Monday, June 3, 2024

Hopscotch

 When I was younger, one of the characteristics by which I defined my identity was that I was a genius. I understood maths much, much easier than anyone else I knew, and I could intuit things that other people couldn't comprehend.

When I grew up, I discovered that the very idea of a maths genius was a narrative that people constructed to describe characters like Ramanujan, Gauss, Euler, etc. It was an idea that a person might accept or reject about themself, not some implicit inextricable quality of that person, and there was certainly no moral imperative for a person skilled in maths to study it.

With that narrative disestablished in my mind, it became impossible for me not to question; is there any true narrative? Is there anything on which I can build my fragile identity on that won't crumble beneath me if analysed closely?

Sometimes I think that I'm cursed with great intelligence, to be forced to examine myself in detail until there's nothing left, but I'm honestly stupid to be so full of myself. The realisation I had is one that I think everyone experiences, and really, I'm just late to the party. The belief that you're the most important person in the world is sometimes called "main character syndrome", and almost everyone has to grapple at some  point with the realisation that they aren't the person they thought they would be.

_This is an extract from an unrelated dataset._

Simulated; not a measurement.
{"formula": "AgCrSe2", "space_group": "P6_3/mmc", "property": "electric field gradients and quadrupole couplings", "method": {"name": "r²SCAN", "program": "dft", "known_error": "In our tests on 74 crystals, none a known magnet or with a U, 83 quadrupole couplings lay typically 10% from the measured ones, but small ones can be far off, and in four salts with nearly degenerate d orbitals Fe's Mössbauer splittings were mostly 1.6 to 3 times too large."}, "notes": ["The gradients are for atoms at rest. Vzz is the tensor's principal value of largest size. A coupling is the size of eQVzz/h, for the isotope's tabulated quadrupole moment Q (Stone, IAEA, INDC(NDS)-0833, 2021).", "The gradients are those of the magnetic state, whose order, uneven filling of the orbitals or slight distortion can give a site a gradient or an asymmetry that the structure's symmetry forbids. Where it makes a site's atoms differ, the largest is given. An NQR line leaves out the hyperfine field of that order, which would split it.", "The remaining notes are on the crystal's structure and ground state.", "The crystal lies 11 meV per atom above another structure of this formula, a measured one (COD 9012117) in space group R3m.", "r²SCAN can choose the wrong magnetic order, or give one to a crystal that really has none."], "caution": "The crystal's structure or ground state is in some doubt; see the notes after the results.", "values": {"sites": {"Ag": {"Vzz_1e21_V_per_m2": -19.2, "asymmetry": 0.0}, "Cr": {"Vzz_1e21_V_per_m2": 1.2, "asymmetry": 0.0, "Vzz_axis": "along c", "isotope": "53Cr", "quadrupole_coupling_size_MHz": 4.35, "highest_NQR_line_MHz": 2.17}, "Se": {"Vzz_1e21_V_per_m2": 8.8, "asymmetry": 0.0}}}, "structure": {"cell": {"a": 3.714, "c": 15.273}, "sites": [["Ag", "2c", "1/3", "2/3", 0.25], ["Cr", "2a", 0, 0, 0], ["Se", "4f", "1/3", "2/3", 0.0879]], "relaxed_in": "r²SCAN", "starting_structure": "a calculated one from the Alexandria database"}, "ground_state": {"method": "r²SCAN", "program": "dft", "energy_above_hull_meV_per_atom": 11, "magnetic_order": "antiferromagnetic"}, "notes_on_the_results": {"notes": ["By Löwdin's projections, Cr's d orbitals hold 4.72 electrons, and dxy + dx²−y² − (dxz + dyz)/2 − dz² is +0.04, with z along the axis of Vzz. These counts move charge from anions to cations, so they compare only between sites with like neighbours, and to about 0.03 electron. A positive imbalance makes Vzz more positive, but uneven p orbitals, which aren't counted, often outweigh it.", "The remaining notes are on the crystal's structure and ground state.", "Without a U, the gap in r²SCAN of a compound with moments on an open d shell can be several times too narrow."]}, "run_times": {"this_property": ["r²SCAN single point with electric field gradients (8 atoms, 300 k-points, spin-polarised): 27 s on 4 vCPUs (AMD EPYC).", "r²SCAN single point (8 atoms, 300 k-points, spin-polarised): 32 s on 4 vCPUs (AMD EPYC).", "Together these used 3.9 vCPU-minutes."]}}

A lot of people go through this as a teenagers, as they realise they don't have natural talents in anything, and from a particular perspective, they might think this means there's nothing special about them.

These people find their way though. I know I will too.

Sometimes I worry that I'll deconstruct every positive belief I have until all I have left is despair, but I think deconstructing my main character syndrome is a good thing. It can help me to turn my eyes to Jesus, and to people in the world around me.